However, Barclays said it did not “really change anything” as new coal-fired power plants were unlikely before the EPA published its New Source Performance Standards.

The bank said cheap gas and soft domestic energy demand was hurting the thermal coal industry more than the EPA as it made new gas price forecasts.

“Abundant and prolific shale gas resources, coupled with the proven ability of US explorers and producers to deliver large production growth at prices of $US4-5 per million British thermal units, suggest that the upside risks to prices are limited, even in the context of growth of demand and exports,” Barclays said.

“We project natural gas prices to average $3.73/MMBtu in 2013 and [to] strengthen to $3.88 and $4.15/MMBtu in 2014 and 2015 respectively.”

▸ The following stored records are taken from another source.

formula  symmetry  system  method  remark  result
Ho2 S4 V1  C2/m  -  ML-r²SCAN  -  shear modulus 41.6 GPa
melt-quenched amorphous gallium-germanium-sulfur (13 at.% Ga, 2 at.% Ge and 85 at.% S)  -  -  ML-HSE06  a learned potential made the glass  predicted gap without tail states 2.48 eV
Al1 Se3 Si1  P3̄1m  substitutional antimony impurity at the selenium site  ML-r2SCAN+rVV10 with HSE06 band edges  further charges may be stable  transition level above valence band (+1/0) 1.09 eV
Fd-3m ScNi2(100) on Pm-3m ScF3(110), fit 2  -  -  ML-r2SCAN+rVV10 with HSE06 band edges  this method failed a lab check  electron barrier 1.66 eV
Cu2 Mg1 Si1 Te4(110) surface  I4̄2m  from the bulk band edges  ML-HSE06  -  ionization potential 5.68 eV
melt-quenched amorphous arsenic-antimony-sulfur (8 at.% As, 14 at.% Sb and 78 at.% S)  -  -  ML-r2SCAN+D3  a learned potential made the glass  predicted gap without tail states 1.71 eV
Au1 Ho1 Ru1(011) surface  Amm2  -  ML-RPBE  -  adsorption energy of C by RPBE 1.80 eV
MnMo/Al₂O₃ interface  -  -  ML-r²SCAN  a learned potential made the glass; this method failed a lab check  effective work function 4.04 eV
Hf2ZnC  R3m  -  ML-r²SCAN  -  mean linear thermal expansion at 300 K 7.9 ppm/K
Cl3 Li7 O2  I4/mmm  -  ML-r²SCAN  -  electronic permittivity by r2SCAN 2.89
Pt2 Si1 Sn1 Ti2  Pm  substitutional boron impurity at the silicon site, at the chemical potential limit most favorable to the defect  ML-r2SCAN with HSE06 band edges  further charges may be stable  formation energy with Fermi level in mid gap 2.69 eV
AlSb(110) contacted by Mo₂GaC(0001)  -  -  ML-r2SCAN+rVV10 with HSE06 band edges  this method failed a lab check  electron barrier 0.77 eV
yttrium arsenate  I4₁/amd  -  ML-HSE06  -  electronic permittivity 3.19
Cd1 Ga4 Sb4 Se1  R3m  substitutional vanadium impurity at the gallium site  ML-r2SCAN+rVV10 with HSE06 band edges  further charges may be stable  transition level above valence band (0/-1) 0.60 eV
Ba4Co2Cu2B3  P21/c  -  ML-r²SCAN  -  bulk modulus 37.2 GPa
melt-quenched amorphous SiC₀.₉₂₃ (mass density 2.513 g cm⁻³)  -  -  ML-r2SCAN+rVV10  a learned potential made the glass  formation energy 0.28 eV/atom
In₀.₂₅Al₀.₃₁₂₅Ga₀.₄₃₇₅As/AlAs interface, strained to GaAs (001)  -  -  ML-HSE06 + spin-orbit coupling  this method failed a lab check  hole barrier from the first layer into the second 0.51 eV
B in Mo at 550 K  -  -  ML-r²SCAN  -  free energy of segregation to grain boundaries -2.96 eV
Sc4CaRu5  P4/mmm  -  ML-r²SCAN  -  plasma frequency 6.30 eV
melt-quenched amorphous germanium-antimony-tellurium-selenium (6 at.% Ge, 8 at.% Sb, 78 at.% Te and 8 at.% Se)  -  -  an ML model of a learned potential  -  density 5.68 g/cm³
In2 Li9 N5(110) surface  P1̄  -  ML-r²SCAN  -  surface energy 0.83 J/m²
single-layer PdS₂/Cr(100) interface  -  -  ML-r2SCAN+rVV10 with HSE06 band edges  this method failed a lab check  electron barrier 1.39 eV
3C-SiC(001)/Nb₆C₅ interface  -  -  ML-r2SCAN with HSE06 band edges  this method failed a lab check  electron barrier 0.32 eV
CrB2 on BP(001)  -  -  ML-r²SCAN  -  interface energy 2.05 J/m²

Barclays estimated that the US coal displacement by gas had halved from last year’s levels due to tightening gas balances.

“While we expect it to continue to drop in the coming years, it should remain a key dynamic for balancing the natural gas markets in 2014 and 2015.”

The EPA’s next impacts to America’s coal-firing utilities are expected through its emissions-related Existing Source Performance Standards due in mid-2014.

But Barlcays said these would be laid out as guidelines to the states – unlike the NSPS – and they would need time to adhere.

“Accordingly, it could be years before ESPS actually affects coal burn rates,” Barclays said.

As part of its view that key US coal producers are more impacted by the debt they had taken on to buy metallurgical coal assets at “what we can now safely call peak prices”, Barclays maintained underweight ratings on bonds held by Arch Coal and Alpha Natural Resources.

Barclays downgraded its rating from “market weight” to “underweight” on Peabody Energy’s 2018, 2021 and 2021 senior notes despite a “modest cash burn” compared to Alpha and Arch.